== Task to carry out ==
In the records below, find the line that contains "Calculations on ZrMoN2" and the line that contains "With PBE+D3(BJ), we obtain for a", then retype exactly those two lines and every line between them.

═══ Provided records

First-principles data

With DFT (r2SCAN), we obtain for the (11-20) surface of TaNbC2 [P-6m2] (6.1 Å film) (remark: doubtful: it includes the strain energy of another functional's geometry) a surface energy of 2.61 J/m2.

Calculations on a Ge_P center (site 2 of 3) in InGa5P3As3 [No. 6] (1-in-6 replacement) with DFT-PBE (remark: doubtful: it includes the strain energy of another functional's geometry) yield a substitution energy of 1.33 eV.

Calculations on Sr2AlNbO6 (strontium aluminum niobate) [No. 123] with rSCAN (remark: doubtful) yield a mean electron mass of 0.43 m_e.

With rigid-ion Morse (force field), we obtain for cubic strontium zirconate a bulk modulus of 182 GPa. As measured, SrZrO3 (Pnma) has a bulk modulus of 157 GPa (powder, quoted from McKnight et al. and Knight and Bull).

Calculations on the (11-20) B3As2Sb surface [No. 156] (5.2 Å thick layer) with HSEsol yield a computed band gap of 0.00 eV.

Calculations on ZrMoN2 [No. 187] with PET-MAD-S 1.6 (machine-learned potential) (remark: without LO-TO splitting) yield a top optical phonon of 625 cm-1.

With PBE+D3(BJ), we obtain for a neutral As vacancy (site 6 of 6) in InGaAs2 [P1] (24-atom cell, from the pure elements) (remark: doubtful: it includes the strain energy of another functional's geometry) a defect formation energy of 1.74 eV.

Calculations on the (100) MoReNi4 surface [No. 12] (3.8 Å thick layer) with DFT-PBEsol yield a density of states within about 0.2 eV of the Fermi level of 2.171 states/eV per atom.

With DFT-PBEsol, we obtain for the (100) rutile-type osmium dioxide surface (4.5 Å thick layer) a density of states within about 0.2 eV of the Fermi level of 0.891 states/eV per atom.

Calculations on the (11-20) surface of Pb2SSe [R-3m] (8.6 Å film) with HSE06@PBE yield an electron affinity of 3.23 eV.

With TPSS, we obtain for La3BiAl4O12 [No. 229] (remark: doubtful: it includes the strain energy of another functional's geometry) an energy of mixing from LaAlO3 and BiAlO3 in the Pm-3m structure of -2.304 meV/atom.

Calculations on an O_C center in Ge7C [No. 215] (1-in-4 replacement) with MACE-MPA-0 (machine-learned potential) yield a substitution energy of -3.13 eV.

Calculations on Nb6AlIr [Pm-3] with PET-OMat-S (machine-learned potential) yield a shear modulus (Hill average) of 78.04 GPa, a Young's modulus (Hill average) of 204.1 GPa, a highest zone-centre vibration of the computed cell of 287.2 cm⁻¹, an energy of mixing from Nb3Ir and Nb3Al in the Pm-3n structure of -14.14 meV/atom, a Poisson's ratio (Hill average) of 0.308 and a longitudinal speed of sound in a polycrystal of 5.521 km/s.

Calculations on the (001) surface of tetragonal WSi2 [I4/mmm] (3.9 Å film) with DFT-PBEsol yield a surface energy of 2.69 J/m2.

With DFT-PBE, we obtain for the (100) surface of Cu2ScN2I [I-4m2] (4.0 Å film) (remark: doubtful) a density of states within about 0.2 eV of the Fermi level of 0.257 states/eV per atom.

With DFT-PBEsol, we obtain for a v_Be⁰ center in Be2YNbSi2 [No. 164] (supercell size: 24 atoms, reference: pure elements) (remark: doubtful: it includes the strain energy of another functional's geometry) a defect formation energy of 0.81 eV.

Calculations on the (10-10) wurtzite cadmium telluride surface [No. 186] (7.9 Å thick layer) with DFT-PBEsol yield an electron affinity of 3.91 eV. Experiment gives CdTe (zinc blende, F-43m) an electron affinity of 4.28 eV (300 K).

Calculations on ZrTi2GeO8 [No. 6] with DFT (r2SCAN) yield a volume of 17.2 Å³/atom.

With DFT-PBE, we obtain for the (100) TiW surface [No. 65] (11.0 Å thick layer) (remark: doubtful: it includes the strain energy of another functional's geometry) a surface energy of 2.65 J/m2.

With DFT-PBE, we obtain for LuScTaNbO8 [No. 3] (remark: doubtful) a hole mass (harmonic mean over directions) of 2.197 m_e.

With PBE+D3(BJ), we obtain for Mg2PbO4 [No. 227] a computed band gap of 1.03 eV.

With PBE0, we obtain for an Al_Si center in zinc-blende silicon carbide (1-in-16 replacement) (remark: doubtful) a net spin moment of the cell of 1 μB.

Calculations on the (11-20) SrCd2Sb2 surface [No. 164] (7.2 Å thick layer) with DFT-PBE yield a mean distance to the nearest neighbour of 2.971 Å, a distance between the film's outermost nuclei of 5.244 Å and a shortest distance between two atoms of 2.877 Å.

With DFT (r2SCAN), we obtain for TiMo2SnS8 [C2/m] a density of states within about 0.4 eV of the Fermi level of 0.476 states/eV per atom.

Calculations on the (11-20) surface of InAl2N2As [P3m1] (3.5 Å film) with DFT-PBEsol yield a surface energy of 0.59 J/m2.

With rev-vdW-DF2, we obtain for W2MoReS8 [No. 6] (remark: doubtful) a density of states within about 0.4 eV of the Fermi level of 0.346 states/eV per atom.

Calculations on Fe2SeTe [No. 187] with PET-OMat-S (machine-learned potential) yield a volume of 18.1 Å³/atom.

Calculations on MgZnO2 [P3m1] with PBEsol+D3(BJ) yield a volume of 11.7 Å³/atom.

Calculations on the (001) diamond cubic silicon surface [No. 227] (slab thickness 9.5 Å, H-passivated) with DFT (LDA) yield an electron affinity of 4.02 eV.

With GFN1-xTB (tight binding), we obtain for a Si_C⁰ center (next to 1 Ge and 3 Si) in GeSiC [No. 156] (24 atoms/cell) a density of states within about 0.4 eV of the Fermi level of 0.117 states/eV per atom.

Calculations on a Pt_Ag center in Ti2Ag [No. 139] (1-in-9 replacement) with DFT-PBEsol yield a density of states within about 0.4 eV of the Fermi level of 0.743 states/eV per atom.

With LAK, we obtain for a (11-20) film of AlSb (about 11 Å thick, with P for the outermost Sb) an electron affinity of 3.81 eV.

══════

== Response area ==
Calculations on ZrMoN2 [No. 187] with PET-MAD-S 1.6 (machine-learned potential) (remark: without LO-TO splitting) yield a top optical phonon of 625 cm-1.

With PBE+D3(BJ), we obtain for a neutral As vacancy (site 6 of 6) in InGaAs2 [P1] (24-atom cell, from the pure elements) (remark: doubtful: it includes the strain energy of another functional's geometry) a defect formation energy of 1.74 eV.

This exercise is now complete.